With only 58 legislators present, there was no quorum present to do business. The House needs 67 of its members to be present.
The Indiana measure isn’t identical to the GOP union-busting efforts in Wisconsin, but it’s another attempt to limit workers’ collective bargaining rights — the proposal would “bar unions and companies from negotiating a contract that requires non-union members to kick-in fees for representation.”
The response from Indiana Republicans is identical to that of Wisconsin Republicans: leaving the state to deny a quorum is inherently wrong. And at face-value, I can see why the GOP’s talking points might even seem credible — lawmakers, the argument goes, are paid to be in the chamber working, not fleeing.
But there are a couple of angles to keep in mind here. The first is that this has been a fairly common tactic for a very long time. The Wall Street Journal noted the other day, “The tactic of quorum avoidance by simply leaving dates back at least to the days when the U.S. Constitution was being debated.” Alex Seitz-Wald had an item over the weekend highlighting the time Abraham Lincoln literally jumped out a window 170 years ago to deny a quorum in Illinois.
It’s not, in other words, some kind of unprecedented abuse. It may not seem ideal, but it has an obvious place in the American tradition.
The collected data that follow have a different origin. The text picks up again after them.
First-principles data

At the rigid-ion Morse (force field) level, rhombohedral BaTiO3 (R3m) (-1.6% biaxial strain in the (10-10) plane) (remark: doubtful) shows a lowest zone-centre optic mode frequency (negative when imaginary) of 190.9 cm^-1.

Computed values

Task: estimate the PBE result for In2NAs (R3m, No. 160) (under biaxial strain of -2% in the (0001) plane) (remark: without LO-TO splitting).
Answer: top zone-centre optical mode 456 cm⁻¹

Q: What does HSEsol give for CaPbTi2O5S (Amm2, No. 38)?
A: The calculated Eg is 2.9 eV.

Q: What does optB88-vdW give for Co2GaAl (P4/mmm, No. 123) (under biaxial strain of +0.8% in the (100) plane)?
A: The volume is 12 Å^3/atom.

Q: What does rSCAN give for CTiO4 (I4_1/amd, No. 141)?
A: The calculated Eg is 2.4 eV.

Q: What does HSE03 give for gallium mononitride?
A: The calculated minimum direct band gap is 2.985 eV.
As measured, it has a band gap of 3.4 eV (wurtzite, optical).

Task: estimate the r2SCAN result for HfTiRuN3 (P3m1, No. 156).
Answer: calculated Eg 0.0 eV

Task: estimate the r2SCAN+rVV10 result for Mg3GaAlO6 (R3m, No. 160) (under uniaxial strain of +1.5% in the [0001] direction).
Answer: hole conductivity effective mass (directional harmonic mean) 2.793 mₑ, ΔE vs. the undeformed cell 1.705 meV/atom and uniaxial stress (+ tensile, − compressive) 3.403 GPa

Task: estimate the PBE0@PBE result for Mg3Zn5SSe7 (Pm) (-3% biaxial strain in the (010) plane).
Answer: calculated Eg 3.3 eV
Simulation summary

ScYGe in I4/mmm, #139 / PET-OMat-S (machine-learned potential) / bulk modulus 67 GPa
MoTaHfC<sub>3</sub> in C2/c, #15, +1% uniaxial deformation along [010] / PBE / maximum first-shell bond length around carbon 2.296 angstrom / mean transverse strain ε<sub>trans</sub> -0.246 %
Pb<sub>5</sub>SiC<sub>2</sub> in P3m1, #156 / PBEsol / a 3.328 angstrom / c-axis lattice parameter 18.88 angstrom / crystal density 9.980 g/cm3 / average nearest-neighbor distance ⟨d<sub>NN</sub>⟩ 2.490 angstrom / shortest center-to-vertex distance in the C coordination polyhedron 1.436 angstrom / maximum first-shell bond length around carbon 1.436 angstrom
VLaNaO<sub>4</sub> in P4/nmm, #129 / PBE+U / magnetic moment 0.00 μB per atom
PdPt<sub>4</sub> in C2/m, #12, (001) biaxial strain, ε = +0.5% / EAM (force field) / atomic volume 15.0 Å³/atom
ordered Hg<sub>0.25</sub>Zn<sub>0.75</sub>Te in P3m1, #156 / Stillinger-Weber (force field) / bulk modulus 49 GPa
Sn3SeTe2 in P-3m1 / MS2 / atomic volume 29.4 Å³/atom
Tl2FBr in P4/mmm / PBE / effective mass of electrons 0.41 mₑ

The second is that the tactic itself has a Washington-based parallel. Matt Yglesias explained last week that quorum avoidance is “more like a ‘classic’ filibuster than a modern-style routine supermajority. The Democratic caucus of the State Senate can’t hold out forever, nor can they pull this every time Governor Walker proposes a bill they don’t like. What they can do is slow things down and try to see if public opinion swings around to their side.”
Ezra Klein added, “It’s an attempt to dramatize the depth of their opposition, throw some sand in the gears of the process and see whether a couple of days of protests and media coverage can turn the tide on this one.”
And as of this afternoon, the idea is spreading.
Update: The chair of Indiana Democratic Party confirmed on the record that the state lawmakers have, in fact, left the state to deny Republicans quorum.